As we close out a challenging year, we are also taking a moment to be thankful for the many strides we made toward advancing environmental protections, which ranged from federal laws to local community action. These 2020 wins included:
- Advocating for the Great American Outdoors Act, which was signed into law. The new law includes $900 million annually in long-awaited permanent funding for the federal Land and Water Conservation Fund to protect our public lands, water resources, and cultural heritage.
- Filing a lawsuit with partners in federal court that challenges rollbacks to the Clean Water Act, which has helped safeguard America’s rivers, lakes, and other interconnected landscapes for nearly 50 years.
- Advancing state climate legislation, An Act to Create a 2050 Roadmap to a Clean & Thriving Commonwealth, which passed the House along with a related bill in the Senate. We are continuing to advocate for its final passage into law, and continued inclusion of strong environmental justice language and prioritization of natural climate solutions, before the session ends.

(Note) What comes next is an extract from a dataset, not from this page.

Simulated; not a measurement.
{"formula": "ZnGeP2", "space_group": "I-42d", "property": "point defect", "of": {"defect": "P vacancy"}, "method": {"name": "r²SCAN supercell at one k-point, searched from several starting structures in PBEsol, corrected for its size, and set against HSE06's band edges", "program": "VASP 6.6.1, with our DFT code for the band edges and the permittivity, and pydefect 0.10.1 for the correction", "known_error": "Seven anion vacancies' levels were 0.6 eV from measured ones on average; formation energies were 0.5 eV off for Schottky and Frenkel pairs, nearly all in halides, and a like calculation of neutral oxygen vacancies was 0.8 eV off."}, "notes": ["Charges from +3 to −1 were calculated, in a supercell of 48 atoms whose images lie 10.1 Å apart. There, at one mean-value k-point, away from Γ, VASP relaxed twelve defect structures with PBEsol, and then, with r²SCAN, the best at each charge that the defect held. A relaxation stops, often at its first step in the second functional, once it is predicted to gain under 4 meV more in the first or 8 meV in the second, and that gain is counted. One that runs out of steps may have up to 50 meV left. The size correction (after Kumagai and Oba) uses a static permittivity of 12.1 to 12.4 by axis.", "The remaining notes are on the crystal's structure and ground state.", "The gap in r²SCAN is typically 20 to 30% too narrow, by our tests."], "caution": "Some of these results are doubtful; see the notes after them.", "structure": {"cell": {"a": 5.447, "c": 10.73}, "sites": [["Zn", "4a", 0, 0, 0], ["Ge", "4b", 0, 0, 0.5], ["P", "8d", 0.2542, 0.25, 0.125]], "relaxed_in": "r²SCAN", "starting_structure": "a measured one from the Crystallography Open Database"}, "values": {"host_band_gap_eV": 1.89, "stable_charges": [0, -1], "further_charges_may_be_stable": true, "transition_levels": [{"charges": "0/-1", "above_valence_band_eV": 0.9, "below_conduction_band_eV": 0.99}], "formation_energy_with_fermi_level_at_valence_band_top_eV": {"0": 1.81, "-1": 2.71}, "formation_energy_with_fermi_level_in_mid_gap_eV": 1.77, "growth_for_these_energies": {"favours_the_defect": "most", "chemical_potentials_from_elements_at_0_K_eV": {"P": -0.52}, "in_equilibrium_with": ["elemental Ge", "solid Zn₃P₂ from the Materials Project"]}, "opposite_growth": {"chemical_potentials_from_elements_at_0_K_eV": {"P": 0.0}, "in_equilibrium_with": ["elemental P"], "adds_to_formation_energy_eV": 0.52}, "unpaired_electrons": {"0": 1, "-1": 0}, "capture_of_a_carrier": {"charge_before": 0, "captures": "electron", "zero_phonon_line_eV": 0.99, "relaxation_energy_eV": 0.25, "mean_phonon_energy_meV": 27, "huang_rhys_factor": 9.4, "classical_barrier_to_nonradiative_capture_eV": 0.55, "emission_peak_if_radiative_eV": 0.74, "emission_width_at_300_K_eV": 0.28}}, "ground_state": {"method": "r²SCAN", "program": "our DFT code", "energy_above_hull_meV_per_atom": 0, "magnetic_order": "none"}, "notes_on_the_results": {"notes": ["Aligned by the mean electrostatic potential, HSE06's valence-band top lies 0.29 eV below r²SCAN's, and its conduction-band bottom 0.16 eV above r²SCAN's, whose gap is 1.45 eV with the supercell's settings. Unless it is said below, a deep level stays put while those edges move, so its depth changes by that edge's shift.", "It isn't clear whether one of its orbitals shifts with a band edge from r²SCAN to HSE06, which leaves its donor level (between 1.39 and 1.89 eV below the conduction-band bottom) unsettled.", "At a charge of +1, its 2 nearest Ge (at first 2.33 Å away) move about 0.2 Å inwards, and its 2 nearest Zn (at first 2.36 Å away) move about 0.35 Å outwards. At a charge of 0, with one unpaired electron and 62% of the atoms' spin on two Ge and two P, its 2 nearest Ge (at first 2.33 Å away) move about 0.25 Å inwards, and its 2 nearest Zn (at first 2.36 Å away) move about 0.35 Å outwards. At a charge of −1, its 2 nearest Ge (at first 2.33 Å away) move about 0.35 Å inwards, and its 2 nearest Zn (at first 2.36 Å away) move about 0.25 Å outwards.", "At a charge of 0 the defect can capture an electron from the conduction-band bottom, which frees 0.99 eV. The atoms then move, by 2.8 amu^½ Å in mass-weighted distance, and give 0.25 eV to phonons, so the emission peaks at 0.74 eV. Of that relaxation, 0.03 eV is the correction for the cell's size, mostly for the ions' polarisation beyond it. The motion and its forces are only those within the cell. By the forces that set off that motion, the phonons' mean energy is 27 meV, and so the Huang–Rhys factor is 9.4. That makes the band 0.19 eV wide at half its height in the cold, and 0.28 eV at 300 K. The two states' parabolas cross 0.55 eV up, which is the classical barrier to capture without light. Any error in HSE06's gap passes into these energies. Stiff modes rule the phonons' mean energy, so the Huang–Rhys factor is a lower bound. In our tests in GaN, this method's emission peaks were 0.15 to 0.9 eV too low.", "The energy at a charge of +1 turns on whether one of its orbitals shifts with a band edge from r²SCAN to HSE06, so neither that nor its levels are settled. Whether a charge more positive than 0 is stable isn't known, since that turns on an energy that this method can't give.", "These numbers aren't settled, and are only for information. With the Fermi level at the valence-band top, the formation energy came out at 1.32 eV at a charge of +1. Counted from the valence-band top, the runs put the level (+1/0) at 0.50 eV.", "The remaining notes are on the crystal's structure and ground state.", "Learned potentials relaxed some other structures of this formula and put them higher, and DFT didn't calculate them, so one may still be lower."]}, "run_times": {"this_property": ["Our DFT code, r²SCAN single point (8 atoms, 75 k-points): 3 s on 4 vCPUs (AMD EPYC).", "Our DFT code, HSE06 single point with band energies (8 atoms, 5×5×5 k-mesh, bands at 3 k-points): 34 s on 16 vCPUs (AMD EPYC).", "Our DFT code, r²SCAN single point with band energies (8 atoms, 147 k-points, bands at 4 k-points): 4 s on 4 vCPUs (AMD EPYC).", "Our DFT code, r²SCAN DFPT Γ-point phonons, permittivity and Born charges with their ground state (8 atoms, 5×5×5 k-mesh, 6×6×6 k-mesh for the field's response in a reduced basis): 2.2 min on 16 vCPUs (Intel Xeon).", "pydefect, finite-size charge corrections, 13 runs: 1 to 3 s each on 4 vCPUs, summing to 25 s.", "Its runs, timed or not, include those on the perfect crystal, and any on an element, but not those behind its hull of competing phases."]}}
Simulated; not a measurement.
{"formula": "Bi14WO24", "space_group": "P1", "property": "band gap under pressure", "method": {"name": "r²SCAN, from cells of slightly less and more volume with the shape and atoms relaxed, at 0 K", "program": "dft", "known_error": "In our tests of r²SCAN on nine mostly stiff crystals without moments, the gap's dE/d ln V was on average 1.0 eV from the measured one and its dE/dP 7 meV per GPa, though a soft crystal's error per GPa can be many times that."}, "notes": ["The slopes leave out spin–orbit coupling, which can change them.", "The remaining notes are on the crystal's structure and ground state.", "With spin–orbit coupling a gap in r²SCAN is usually too narrow, so it needn't be nearer the real one than the gap without."], "caution": "Some of these results are doubtful; see the notes after them.", "structure": {"cell": {"a": 8.773, "b": 8.8, "c": 10.597, "alpha": 114.23, "beta": 114.21, "gamma": 89.84}, "sites": [["Bi", "1a", 0, 0, 0], ["Bi", "1a", 0.0245, 0.4951, 0.3381], ["Bi", "1a", 0.0817, 0.9403, 0.6553], ["Bi", "1a", 0.1195, 0.4359, 0.0056], ["Bi", "1a", 0.2098, 0.872, 0.3162], ["Bi", "1a", 0.2791, 0.3493, 0.6588], ["Bi", "1a", 0.3452, 0.7786, 0.0061], ["Bi", "1a", 0.4249, 0.2823, 0.3375], ["Bi", "1a", 0.4896, 0.7442, 0.6555], ["Bi", "1a", 0.6183, 0.6896, 0.3416], ["Bi", "1a", 0.6874, 0.1558, 0.6603], ["Bi", "1a", 0.7745, 0.6607, -0.0007], ["Bi", "1a", 0.8266, 0.0866, 0.3356], ["Bi", "1a", 0.9086, 0.5609, 0.6925], ["W", "1a", 0.54, 0.1918, 0.9698], ["O", "1a", 0.0141, 0.6211, 0.1609], ["O", "1a", 0.0412, 0.033, 0.4832], ["O", "1a", 0.0638, 0.403, 0.5131], ["O", "1a", 0.1016, 0.8205, 0.8466], ["O", "1a", 0.1576, 0.518, 0.846], ["O", "1a", 0.1776, 0.3402, 0.244], ["O", "1a", 0.2252, 0.7109, 0.4849], ["O", "1a", 0.2555, 0.9786, 0.1557], ["O", "1a", 0.3127, 0.6776, 0.1627], ["O", "1a", 0.3793, 0.222, 0.4908], ["O", "1a", 0.4244, 0.3452, 0.0391], ["O", "1a", 0.4349, 0.5921, 0.7539], ["O", "1a", 0.4428, 0.0998, 0.7641], ["O", "1a", 0.5566, 0.8886, 0.494], ["O", "1a", 0.5527, 0.5485, 0.5], ["O", "1a", 0.5371, 0.0273, 0.0267], ["O", "1a", 0.6703, 0.8464, 0.245], ["O", "1a", 0.7538, 0.2874, 0.0369], ["O", "1a", 0.7362, 0.2216, 0.5088], ["O", "1a", 0.7988, 0.7623, 0.8463], ["O", "1a", 0.8593, 0.4635, 0.8468], ["O", "1a", 0.8854, 0.7263, 0.5078], ["O", "1a", 0.9345, 0.0957, 0.7559], ["O", "1a", 0.9517, 0.9145, 0.154]], "relaxed_in": "r²SCAN", "starting_structure": "a calculated one from the Materials Project"}, "values": {"gap_slope_with_pressure_meV_per_GPa": -65.4, "gap_slope_with_log_volume_eV": 3.03, "least_direct_gap_slope_with_log_volume_eV": 3.11, "hydrostatic_bulk_modulus_GPa": 46.4}, "ground_state": {"method": "r²SCAN", "program": "dft", "energy_above_hull_meV_per_atom": 5, "band_gap_eV": 3.15, "band_gap_with_spin_orbit_eV": 2.84, "magnetic_order": "none"}, "notes_on_the_results": {"notes": ["With 2% less and more volume (steps of 0.02 in ln V), and the shape and atoms relaxed, the pressure changes by +1.02 and −0.83 GPa, which is a bulk modulus of 46.4 GPa. Each 1% of volume changes a by 0.40%, b by 0.38% and c by 0.26%, and the angles too.", "The r²SCAN gap changes by −62 meV when squeezed and by +60 meV when stretched, so dE/d ln V is 3.03 eV and dE/dP is −65.4 meV per GPa.", "The least direct gap changes by −63 meV when squeezed and by +62 meV when stretched, so its dE/d ln V is 3.11 eV and its dE/dP is −67.1 meV per GPa.", "Its elastic constants didn't settle whether the structure is mechanically stable, and these results are for it with its symmetry kept.", "The remaining notes are on the crystal's structure and ground state.", "The crystal's relaxation moved far from the starting structure.", "Learned potentials relaxed some other structures of this formula and put them higher, and DFT didn't calculate them, so one may still be lower.", "The ground state's band edges weren't searched for again with spin–orbit coupling, so its gap with that may be too wide.", "Without spin–orbit coupling, a wide gap in r²SCAN of an oxide of Bi is typically within about 10% of the measured edge of absorption."]}, "run_times": {"this_property": ["r²SCAN relaxation in a fixed cell, 9 runs (39 atoms, 72 k-points): from 2.5 min (1 step) to 6.8 min (8 steps) on 16 vCPUs (AMD EPYC), summing to 46 min.", "r²SCAN single point with band energies, 3 runs (39 atoms, 3×3×3 k-mesh): from 70 s (bands at 64 k-points) to 80 s (bands at 67 k-points) on 16 vCPUs (AMD EPYC), summing to 3.8 min.", "Together these used 13 vCPU-hours."]}}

- Producing the sixth edition of our statewide land use analysis, Losing Ground: Nature’s Value in a Changing Climate, highlighting the value of forests, farmlands, and wetlands for climate resilience. The rate of development has remained steady at around 13 acres/day, while the rate of conservation has increased 37% to 55 acres per day, reflecting success based on our state and local advocacy work.
- Securing revisions to the Solar Massachusetts Renewable Target program, which provides financial incentives for solar energy projects. Our input centered on support for solar sited away from ecologically- and socially-valuable open space. We are continuing to push for more progress to reduce the loss of forests and farmlands while increasing the pace of solar projects on rooftops, parking lots, and other altered lands.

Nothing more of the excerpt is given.